Task details |
In the blog comments on arbitration and KBR, what search phrase did the commenter subscribe to in Google News?

Document section |

+ + + + + + +

Why does the criminal lover lawyer, like Scalia, seek to empty the prisons of vicious thugs? Lawyers need the jobs. Drops in crime rates threaten these jobs.

Posted by: Supremacy Claus | December 22, 2007 9:00 AM

It is an excellent article, but I'm no longer sure how to get people to wake up to this issue. We're hearing of such abuses almost daily now (I've subscribed to all items in Google News for "arbitration fairness", and I get something almost daily.

People read these articles, and then it's like they feel so helpless about their lives anyway, that articles such as this become nothing more than one more log on the pile of the Big Guy screwing the little guy.

Somewhat related is this article:

As for the incident, I was astonished, furious that this young woman would be put through such criminal activity without any penalties, and then when she took the only course she had, she has to go through the arbitration kangaroo court. At a minimum, wouldn't you think the PR group at KBR would be smart enough to see how this could backfire on the company?

I once worked for Halliburton, after they bought out a small graphics firm I worked at in Seattle. I can't even begin to describe the callous, uncaring environment that this corporation has fostered. The act astonishes me, but not that it was Halliburton, or KBR.

What this demonstrates more than a callousness, is a real stupidity in leadership in these companies. They are so fixated on the dollars per quarter, they don't realize that they are creating a slow moving beast that will, one day, revolt against them.

Take away our courts and what do a desperate people have left?

+ + + + + + +

Extracted information |
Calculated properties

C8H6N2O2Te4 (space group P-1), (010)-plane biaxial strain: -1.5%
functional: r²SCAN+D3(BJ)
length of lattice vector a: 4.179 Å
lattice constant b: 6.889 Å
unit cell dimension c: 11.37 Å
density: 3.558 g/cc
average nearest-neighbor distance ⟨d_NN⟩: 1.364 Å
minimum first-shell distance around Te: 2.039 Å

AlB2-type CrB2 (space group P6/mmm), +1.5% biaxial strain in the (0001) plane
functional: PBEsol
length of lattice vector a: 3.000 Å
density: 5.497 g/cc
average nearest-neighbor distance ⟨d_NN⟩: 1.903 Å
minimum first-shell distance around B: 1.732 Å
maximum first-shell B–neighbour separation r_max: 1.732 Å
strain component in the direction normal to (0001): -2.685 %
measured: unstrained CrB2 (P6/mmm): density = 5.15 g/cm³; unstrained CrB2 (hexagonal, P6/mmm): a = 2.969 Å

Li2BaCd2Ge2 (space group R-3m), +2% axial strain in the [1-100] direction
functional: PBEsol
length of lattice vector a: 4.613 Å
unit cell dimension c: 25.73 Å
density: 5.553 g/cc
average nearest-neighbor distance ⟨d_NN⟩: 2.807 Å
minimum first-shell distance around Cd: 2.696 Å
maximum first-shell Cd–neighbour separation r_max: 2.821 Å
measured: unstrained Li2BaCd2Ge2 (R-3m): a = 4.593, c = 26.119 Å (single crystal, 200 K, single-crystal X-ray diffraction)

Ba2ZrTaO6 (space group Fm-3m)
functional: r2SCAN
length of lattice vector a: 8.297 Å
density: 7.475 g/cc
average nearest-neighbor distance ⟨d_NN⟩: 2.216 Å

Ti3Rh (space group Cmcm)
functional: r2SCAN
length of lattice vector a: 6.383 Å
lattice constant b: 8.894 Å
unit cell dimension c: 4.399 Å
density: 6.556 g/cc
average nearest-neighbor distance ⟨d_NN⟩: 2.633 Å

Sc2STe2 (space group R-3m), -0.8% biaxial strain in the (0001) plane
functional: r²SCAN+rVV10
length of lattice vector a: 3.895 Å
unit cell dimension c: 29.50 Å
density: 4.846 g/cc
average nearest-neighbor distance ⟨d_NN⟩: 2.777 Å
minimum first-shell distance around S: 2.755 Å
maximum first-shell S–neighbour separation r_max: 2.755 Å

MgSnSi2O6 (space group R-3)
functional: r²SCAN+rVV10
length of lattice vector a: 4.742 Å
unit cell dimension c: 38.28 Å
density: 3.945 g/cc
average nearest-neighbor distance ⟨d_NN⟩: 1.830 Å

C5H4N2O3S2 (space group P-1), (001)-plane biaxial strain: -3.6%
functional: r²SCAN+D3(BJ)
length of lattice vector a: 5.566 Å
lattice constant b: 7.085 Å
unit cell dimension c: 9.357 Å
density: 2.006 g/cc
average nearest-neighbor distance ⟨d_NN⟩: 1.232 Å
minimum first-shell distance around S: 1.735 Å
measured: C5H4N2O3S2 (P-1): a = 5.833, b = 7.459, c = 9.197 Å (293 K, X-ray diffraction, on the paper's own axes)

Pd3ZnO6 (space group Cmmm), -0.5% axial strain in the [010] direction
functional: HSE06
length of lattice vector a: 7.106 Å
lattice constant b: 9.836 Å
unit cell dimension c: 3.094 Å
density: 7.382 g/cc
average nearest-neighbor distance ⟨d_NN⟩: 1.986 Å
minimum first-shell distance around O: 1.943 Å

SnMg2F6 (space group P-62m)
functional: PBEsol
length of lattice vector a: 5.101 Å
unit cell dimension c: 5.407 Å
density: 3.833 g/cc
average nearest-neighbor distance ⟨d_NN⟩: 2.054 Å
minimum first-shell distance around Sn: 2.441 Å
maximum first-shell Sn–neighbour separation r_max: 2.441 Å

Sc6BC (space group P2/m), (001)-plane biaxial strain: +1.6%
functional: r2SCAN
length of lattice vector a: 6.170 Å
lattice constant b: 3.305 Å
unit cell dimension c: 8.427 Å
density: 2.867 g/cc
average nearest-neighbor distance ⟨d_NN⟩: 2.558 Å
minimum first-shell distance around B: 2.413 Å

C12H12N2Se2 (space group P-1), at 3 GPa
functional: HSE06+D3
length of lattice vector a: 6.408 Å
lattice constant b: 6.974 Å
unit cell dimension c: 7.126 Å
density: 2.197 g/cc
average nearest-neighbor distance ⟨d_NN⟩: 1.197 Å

+ + + + + + +

Finished task |
"arbitration fairness"